Dr. Smiley was not done yet with the Pearce family. Tragically, two days later on the 21st, he would sign the death certificate of seventeen-year-old Julia Pearce who would die from Cholera. She was one of 148 Philadelphians to succumb to a vicious Cholera epidemic that week.
Both women would be buried with the new stillborn baby at Bethel Burying Ground. (See below)

The 1847 Philadelphia African American Census shows a “Julie Ann Pierce” as the head of a family of three females residing on Lombard Street. This would have been the eldest of the three women. Her occupation was reported as “nurse.” One other woman was reported as being “at service” working as a live-in domestic. Only two of the women were born in Pennsylvania.

The red pin represents the approximate location of the Pearce family home. The black arrow illustrates the location of Bethel A.M.E. Church where the women attended services.
The three women lived in one room at 363 Lombard Street in the 900 block of Lombard. Their rent for this tenement space was $2.25 a month, according to the 1847 Census. This amount would have been close to two weeks’ earnings for one of the working women.

Three Women on Lombard Street, circa 1900-1905. Temple University’s Urban Archives.
The stillborn baby and the two adult women died between July 18th and the 21st in 1849 and were buried at Bethel Burying Ground. A heatwave had just broken and the days were clear and moderate with temperatures ranging from morning lows in the low 70s to highs in the low 80s in the afternoon.

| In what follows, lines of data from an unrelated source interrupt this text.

DFT results

Formula	Space group	System	Functional	Remark	Result
F adatom overlayer on Ir(111)	-	lateral cell area: 1.03 nm²	rev-vdW-DF2	-	work function at a coverage of 1.0 per nm² 6.08 eV; mean Bader partial charge summed over each adsorbate, at 1.0 adsorbates per square nanometer -0.57 e; work function at a coverage of 3.9 per nm² 6.85 eV; mean Bader partial charge summed over each adsorbate, at 3.9 adsorbates per square nanometer -0.51 e; work function at a coverage of 5.8 per nm² 7.30 eV; mean Bader partial charge summed over each adsorbate, at 5.8 adsorbates per square nanometer -0.50 e
amorphous SiO2 with 4.1 OH per nm²	-	etch step (*O)SiF3 + H2O(g) + H2O(g) → *OH + H2O(g) + SiF3(OH)(g) (H2O breaking the last Si-O back bond, with a second H2O as the proton's relay; once the site has reacted with 2 HF), at the Si that starts bonded to F at 1.56, F at 1.57, F at 1.57 and O at 1.60 Å, whose 1.60 Å bond breaks, 1.45 nm² cell	r2SCAN+rVV10	one patch of a glass that a learned potential made; one site of one small amorphous model; the surface is metastable, as it has a lower form	position of the slab's highest filled level prior to reaction, with the vacuum level set to zero -8.19 eV; position of the slab's lowest empty level prior to reaction, with the vacuum level set to zero -1.76 eV; highest occupied energy level of the slab relative to vacuum after the reaction step and removal of any gaseous product -7.96 eV; lowest unoccupied eigenvalue of the reacted slab, referenced to the vacuum level, with no gas-phase products present -1.52 eV
Si vacancy on Si/W-terminated W5Si3-type W5Si3(101)	-	unreconstructed surface	PBEsol	the same calculation in r2SCAN missed its lab check on pure metals' adatoms; its lowest form is W vacancy plus W on Si's site; another, rearranged cut of this plane is lower; this ideal face wouldn't be stable in equilibrium	activation energy for migration along [-1-11] 1.86 eV; activation energy for diffusion along [-1-11] (formation + migration), stoichiometric crystal at 300 °C 3.77 eV; relative saddle energy (path ∥ [-1-11], unreconstructed defect taken as zero) 1.77 eV; migration barrier across [-1-11] 2.11 eV; E<sub>a</sub> of diffusion ⊥ [-1-11], formation energy included, stoichiometric crystal at 300 °C 4.02 eV; energy barrier for migration transverse to [-1-11] from the lowest metastable minimum on the path 2.02 eV
Mo	Im-3m, no. 229	step along the [01-1] direction, of the type produced by an offcut toward (111), on the (211)-oriented surface, no reconstruction, monolayer-high, from the (433) vicinal surface with 6.3 Å wide terraces	LDA on rescaled PBEsol geometries	the same calculation in r2SCAN+rVV10 missed its lab check; depends on the convention for the terraces' area, here their perpendicular projection	energy to form one repeat length of step edge 319 meV; step energy per unit length 72.4 meV/Å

Calculated properties

NiGaSb in R-3m by r²SCAN -> volume 18 Å^3/atom
4H-SiC, under 2.5 GPa pressure by DFT-LDA -> volume 10 Å^3/atom [measured: SiC (R3m) at ambient pressure: volume 10.35 Å³/atom (diffraction)]
Sc2ZrIn in Pmm2 by GGA-PBEsol -> volume 22 Å^3/atom
B2CTe in I-42d by GGA-PBEsol -> volume 11 Å^3/atom
CuAlCOCl4 in P-1, under uniaxial strain of -1% in the [100] direction by r2SCAN+D3(BJ) -> volume 23 Å^3/atom [measured: unstrained CuAlCOCl4 (P-1): volume 24.41 Å³/atom (298 K, diffraction)]
Hf2N2Te in Immm by r²SCAN -> volume 19 Å^3/atom
Cd3Hg2Zn2Se7 in R3m by GGA-PBEsol -> volume 27 Å^3/atom
RuB2 in Pmmn by HSE -> volume 9 Å^3/atom [measured: volume 8.97 Å³/atom (diffraction)]
CoAgTe4 in P2/m, under 0.5 GPa pressure by r²SCAN -> volume 26 Å^3/atom
Al5N4P in Imm2 by rMS-RPBEl -> volume 12 Å^3/atom
Ag3Al in R-3m by EAM (force field) -> volume 17 Å^3/atom
Mg2BC2 in I4/mmm by HSE -> volume 11 Å^3/atom
K3F2Br in Immm by SG4 -> volume 26 Å^3/atom
HfSnS4 in P3m1 by vdW-DF-C09 -> volume 22 Å^3/atom
SrCu3Ag2 in P6/mmm by r²SCAN -> volume 18 Å^3/atom
ordered Ba0.5Sr0.5Pd2Sn2 in P-1 by PET-OMAD-S (machine-learned potential) -> volume 24 Å^3/atom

Calculated properties

Calculations on orthorhombic GeB4O7 (Pmn21) with r2SCAN yield a nearest-neighbour bond length d(B–O) of 1.39 Å and a nearest-neighbour bond length d(Ge–O) of 2.06 Å.
With r2SCAN, we obtain for Sr2Ca5Sn3N2 (Cmmm) a nearest-neighbour bond length d(Ca–N) of 2.28 Å, a nearest-neighbour bond length d(Sr–N) of 2.57 Å, a smallest tin–tin separation d_min of 3.19 Å and a nearest-neighbour bond length d(Ca–Sn) of 3.32 Å.
Calculations on orthorhombic ordered Cs0.5Na2.5Au (Immm) with r2SCAN yield a nearest-neighbour bond length d(Na–Au) of 2.98 Å and a nearest-neighbour bond length d(Cs–Au) of 3.81 Å.
Calculations on orthorhombic MgTl2CsCl5 (Immm) with r2SCAN+rVV10 yield a nearest-neighbour bond length d(Mg–Cl) of 2.45 Å, a nearest-neighbour bond length d(Tl–Cl) of 3.12 Å and a nearest-neighbour bond length d(Cs–Cl) of 3.62 Å.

DFT results

trigonal Ge3 Si2 Sn1 (space group P3m1, #156), uniaxial strain ∥ [1-100]: -1.5%; GFN1-xTB (tight binding); volume 25 Å³ per atom
trigonal Ba2 Br6 Mg1 (space group P-3m1, #164); PET-OMAD-S (machine-learned potential); volume 33 Å³ per atom
rhombohedral Se1 Te1 Zn2 (space group R3m, #160), uniaxial strain ∥ [0001]: +1%; RPBE; volume 29 Å³ per atom
K2CdHgCl6 (space group P4/mmm), at 4.5 GPa; DFT-PBEsol; volume 25 Å³ per atom
rhombohedral BST50 (space group R3m, #160), biaxial ε<sub>∥</sub> = -0.75%, (0001) plane; PET-OMAD-S (machine-learned potential); volume 12 Å³ per atom
trigonal Al5 B1 N6 (space group P3m1, #156), at p = 5 GPa; DFT-r2SCAN; volume 9 Å³ per atom
silver, at p = 9 GPa; CHGNet 0.3.0 (machine-learned potential); volume 17 Å³ per atom [observed: Ag (Fm-3m) at ambient pressure: volume 16.87 Å³/atom (diffraction)]
tetragonal Ag2 Cu7 Pt3 (space group P-4m2, #115); PET-OMat-S (machine-learned potential); volume 14 Å³ per atom
In (space group Fm-3m); DFT-PBEsol; volume 25 Å³ per atom [observed: In (I4/mmm): volume 25.49 Å³/atom (diffraction)]
rhombohedral As2 Pb1 Si1 (space group R3m, #160); DFT-PBEsol; volume 27 Å³ per atom
orthorhombic B2 N1 P1 (space group Pmm2, #25), at p = 1 GPa; SevenNet-0+D3(BJ) (machine-learned potential) (remark: doubtful: it relaxed to a cell whose proportions differ from the given one's by over 8%); volume 12 Å³ per atom
orthorhombic Al4 As3 P1 (space group Amm2, #38); GFN1-xTB (tight binding); volume 22 Å³ per atom
tetragonal In1 Mn6 N2 Zn1 (space group P4/mmm, #123); DFT (LDA); volume 10 Å³ per atom
orthorhombic K1 O6 Sc1 Ti2 (space group Amm2, #38); DFT-PBE; volume 12 Å³ per atom
monoclinic Ge1 O8 Si3 (space group C2/m, #12), biaxial ε<sub>∥</sub> = -1.5%, (100) plane; PET-MAD-S 1.6 (machine-learned potential); volume 8 Å³ per atom
alpha-quartz silica (space group P3<sub>2</sub>21, #154), biaxial ε<sub>∥</sub> = +0.5%, (0001) plane; LAK; volume 13 Å³ per atom [observed: unstrained SiO2 (P3221): volume 12.55 Å³/atom (diffraction)]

DFT results

Mg3SeTe2 (space group P3m1) / DFT (r2SCAN) / formation energy -1.17 eV per atom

The survivor of that tragic week for the Pearce family was Harriet Pearce. She buried her mother, daughter and granddaughter all within several days. According to her death certificate, Ms. Pearce lived until she was fifty-four years old working as a housekeeper. Still living on Lombard Street, she died of an “abdominal abscess” (ulcer?) in August 1869 and was buried at Lebanon Cemetery.

*The ages of the Pearce women were gathered from the death certificates and the 1850 U.S. Census which recorded Harriet Pearson’s age.